I started looking at Neo4j and thought: I need to write a simple but non-trivial application to really try it out. Something with lots of nodes and relationships. I need to find a large dataset that I can import into a graph database.
To my delight, I found that Wikipedia provides database dumps for download. That serves my purpose beautifully: I can represent each wiki page as a node, and the links between pages as relationships.
So I wrote some code to parse the Wikipedia XML dump and extract links from each article body, and some other code to import everything into a Neo4j store. It’s now on github, as project Graphipedia.
I ended up with a graph database containing 9,006,704 nodes (pages, titles only) and 82,537,500 relationships (links). The whole database takes up 3.8G on disc, of which 650M is a Lucene index (on page titles).

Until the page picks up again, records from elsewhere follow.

At the r²SCAN level, Heusler Co2MnSi (Fm-3m) shows a density of 7.66 g/cm³, an energy above competing phases of -122 meV/atom, a cohesive energy of 4.83 eV/atom and a states at Fermi level of 0.28 per eV per atom.

At the DD-RSH-CAM with spin-orbit coupling level, tetragonal BeIn2S4 (I-42m) shows a calculated band gap of 3.26 eV.

At the HSE06 level, vacancy-ordered double perovskite Rb2HfBr6 (Fm-3m) shows a calculated band gap of 4.27 eV.

At the r2SCAN+rVV10 level, Sr2SbI (R-3m) shows an energy of formation of -1.58 eV/atom.

According to r2SCAN+rVV10, rhombohedral Sr2BiCl (R-3m) has a net moment of 0.00 μB/atom.

At the DD-r2SCANH with spin-orbit coupling level, Zn2PN3 (Cmc21) shows a calculated band gap of 4.76 eV. Measurements on Zn2PN3 (Cmc21) find a band gap of 4.2 eV (powder, N K-edge X-ray emission and absorption spectroscopy).

According to DD-r2SCANH with spin-orbit coupling, rhombohedral NaBiSe2 (R-3m) has an excess of the least direct gap over the band gap by DD-r2SCANH of 0.08 eV.

At the r2SCAN+rVV10 level, rhombohedral ScInS2 (R-3m) shows an energy of formation of -1.51 eV/atom.

At the r²SCAN level, orthorhombic Rh5Ga2As (Pbam) shows a net moment of 0.00 μB/atom.

At the r2SCAN+rVV10 with independent particles and HSE06's gap level, rhombohedral Ca2BiCl (R-3m) (gap: HSE06, wavelength: 589, thickness: 500) shows an electronic permittivity by independent particles of 7.13.

According to r2SCAN+rVV10, vacancy-ordered double perovskite K2TiCl6 has a calculated band gap of 2.34 eV.

According to HSE06, K2PtCl6-type Rb2TiCl6 has a calculated least direct gap of 3.48 eV.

With this wealth of well-connected data at my disposal, I can now do some interesting stuff. For one, I can simply open the database with the Neoclipse tool, find a page by title and visualise all links to/from that page. Here’s an example with the Neo4j page at its centre.

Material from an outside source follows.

When the (011) facet of yttrium silicide Y₈Si₁₁ (space group No. 44) is calculated with PBEsol, the surface energy σ is 1.33 J m-2. When a neutral missing N atom in lithium nitride LiN₂ (space group No. 194) is calculated with r²SCAN, the change in net spin moment caused by a single vacancy is 0.00 Bohr magnetons. We ran r2SCANh on a neutral missing Ta atom in strontium tantalum nitride Sr₂TaN₃ (space group No. 15) and found that its change in net spin moment caused by a single vacancy is 1 Bohr magnetons. When the zinc cobalt iron oxide ZnCo₃Fe₈O₁₆ (space group No. 8) is calculated with r2SCAN+U, the K_0 is 190 GPa. When a neutral missing In atom in intermetallic MgPdIn₄ (space group No. 140) is calculated with r²SCAN, the change in net spin moment caused by a single vacancy is 0.00 Bohr magnetons. When the (201) facet of manganese molybdenum nitride MnMo₁₇N₃₆ (space group No. 8) is calculated with r²SCAN (remark: may be polar), the surface energy σ is 2.22 J m-2. We ran r2SCAN+rVV10 on a La₆As₅Te(131) slab (space group No. 12) and found that its surface energy σ is 0.75 J m-2. When intermetallic U₂PtAl₃ (space group No. 194) is calculated with r²SCAN, the largest local moment is 1.70 Bohr magnetons, the magnetization is 0.45 T, the abs((N_↑ − N_↓)/(N_↑ + N_↓)) at E_F is 31 % and the energy of the lowest non-ferromagnetic order relative to the ferromagnetic state is 5 meV per magnetic atom. When intermetallic YNiIn₂ (space group No. 63) is calculated with r²SCAN, the magnetization M is 0.00 μB/atom. When the (110) surface of La2Ni2In (space group Pbam) (no spin) is calculated with r²SCAN, the surface energy σ is 0.95 J m-2. We ran r²SCAN on the niobium nickel carbide Nb₃Ni₃C (space group No. 227) and found that its ΔE_f is -0.33 eV per atom. We ran r²SCAN on the lanthanum gadolinium oxide LaGdO₂ (space group No. 141) and found that its ΔE_f is -2.98 eV per atom. We ran a fit to the RPA's screening (on r2SCAN's bands) on the silver zinc aluminum selenide AgZn₂AlSe₄ (space group No. 121) and found that its screening wave vector is 1.21 Å⁻¹. When an intermetallic Ca₂AuGa₇(112) slab (space group No. 99) is calculated with RPBE (remark: relaxed again to a volume 8% larger than its try's), the E_ads(H) from RPBE is 0.07 eV. When GaSiTe (space group No. 166) is calculated with HSE06+D3, the computed band gap E_g is 0.94 eV. We ran r²SCAN on the gold iridium nitride AuIr₇N₁₆ (space group No. 1) and found that its shear modulus μ is 181 GPa and its Young's modulus E is 459 GPa. When the (201) facet of calcium palladium arsenide CaPd₃As₂ (space group No. 12) is calculated with r²SCAN, the E_vac − E_F is 3.18 eV. When PtAgAsS₂ (space group No. 36) is calculated with r²SCAN, the average volume per atom is 19.4 Å³ per atom. When NiAs-type PbPt is calculated with r2SCAN with the RPA's correction, the RPA-corrected average energy of a set of vacancies is 1.41 eV. We ran r²SCAN on intermetallic ReNi₂ (space group No. 71) and found that its elongation ratio of the Wulff shape is 1.001, its Wulff shape flatness is 1.02, its surface energy weighted by Wulff facet area fractions is 2.75 J m-2, its formation energy of a 5 nm nanoparticle is 0.269 eV per atom and its Wadell sphericity of the Wulff polyhedron is 0.93. When AlSr₂SbO₆ (space group No. 225) is calculated with r2SCAN+rVV10, the magnetization M is 0.00 μB/atom. When intermetallic Ca₂Ag₅Zn₅ (space group No. 65) is calculated with r2SCAN+rVV10, the magnetization M is 0.00 μB/atom. When Nb3Cd2N (space group P4132) is calculated with r²SCAN, the crystallographic density D_x is 9.10 g/cm^3, the signed distance to the hull of all other phases (positive above) is 100 meV atom⁻¹, the cohesive energy per atom is 4.80 eV per atom and the DOS(E_F) is 0.22 per eV per atom. Experiment gives ZrN (Fm-3m) a band gap of 0 eV (NaCl type, a metal, no gap). When rock-salt ZrN (space group Fm-3m) is calculated with r2SCANh, the computed band gap E_g is 0.00 eV. When HgBeTe2 (space group I-42d) is calculated with the study of doping limits (r2SCAN+rVV10, against HSE06's band edges), the E_CBM − E_pin for n-type doping is 0.79 eV, the p-type pinning energy relative to the VBM is -0.54 eV and the lower of the n-type and p-type doping limits is -0.54 eV. When intermetallic Hf₄Co₂In₅ (space group No. 10) is calculated with r²SCAN, the K_0 is 105 GPa. We ran optB86b-vdW on Sn2Te2Se (space group R-3m) and found that its average volume per atom is 29.6 Å³ per atom. We ran r²SCAN on the zirconium cobalt silicide ZrCoSi₃ (space group No. 65) and found that its crystallographic density D_x is 5.24 g/cm^3, its signed distance to the hull of all other phases (positive above) is 17 meV atom⁻¹, its cohesive energy per atom is 5.50 eV per atom and its DOS(E_F) is 0.30 per eV per atom. When an intermetallic YAg₄Al₂(101) slab (space group No. 139) is calculated with r²SCAN, the E_vac − E_F is 4.53 eV. We ran r2SCANh on Cu₂₄P₈OSe₁₆S₁₅ (space group No. 1) and found that its computed band gap E_g is 1.61 eV. When Fe6CoGe (space group R-3m) is calculated with r²SCAN, the crystallographic density D_x is 8.21 g/cm^3, the signed distance to the hull of all other phases (positive above) is 27 meV atom⁻¹, the cohesive energy per atom is 4.65 eV per atom and the DOS(E_F) is 0.46 per eV per atom. When intermetallic SrPr₄Sn₁₅ (space group No. 123) (temperature: 1200) is calculated with PET-OMat, the maximum minus minimum axial CTE (300–1200 K, uMLIP MD) is 20.9 10⁻⁶/K.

DFT results

LaMg2Zn2 (C2/m) | PBEsol | average distance from the La site to its 6 nearest neighbors: 3.218 angstrom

Another fun thing is calculating the shortest path between two wiki pages - this requires only a few lines of code thanks to Neo4j’s graph algorithms. For example:
From Neo4j to Kevin Bacon:
Neo4j > Structured storage > NoSQL > InfiniteGraph > Kevin Bacon
From Kevin Bacon to Neo4j:
Kevin Bacon > Internet Movie Database > SQL > NoSQL > Neo4j
(I’m certainly not the first person applying the six degrees of separation hypothesis to Wikipedia: there even is a Six degress of Wikipedia page already.)
Where does all this leave me in my evaluation of Neo4j I’m not quite sure, as I haven’t done any benchmarks yet. But it certainly shows that graph databases allow you to do some interesting stuff that would be much harder to achieve with a relational database.
Awesome! Looking forward to hearing more about your “experiments!”
Patrick
Pingback: Creating a Neo4j graph of Wikipedia links « Another Word For It
Great Work…and thanks for sharing.
Interested in knowing the size of your hardware platform.
Nadeem.
Pingback: Importing Wikipedia into Neo4j with Graphipedia « Max De Marzi
@Nadeem my “hardware platform” is simply my laptop, although it does have an i7 processor and 8G RAM.
@Mirko…Thanks for your time. Mine is Core 2 duo on 4GB with 64bit OS. Unable to finish due to slow speed of my platform.
Is it possible to send a link of the graphdb you created from the english dataset?
I thank you for your time in advance.
Nadeem
The db is ~3.8G so unfortunately it’s difficult to make it available somewhere.
This is amazing. Thanks for sharing. Your code really helped me learn neo4j better. Please post more cool stuff on your blog!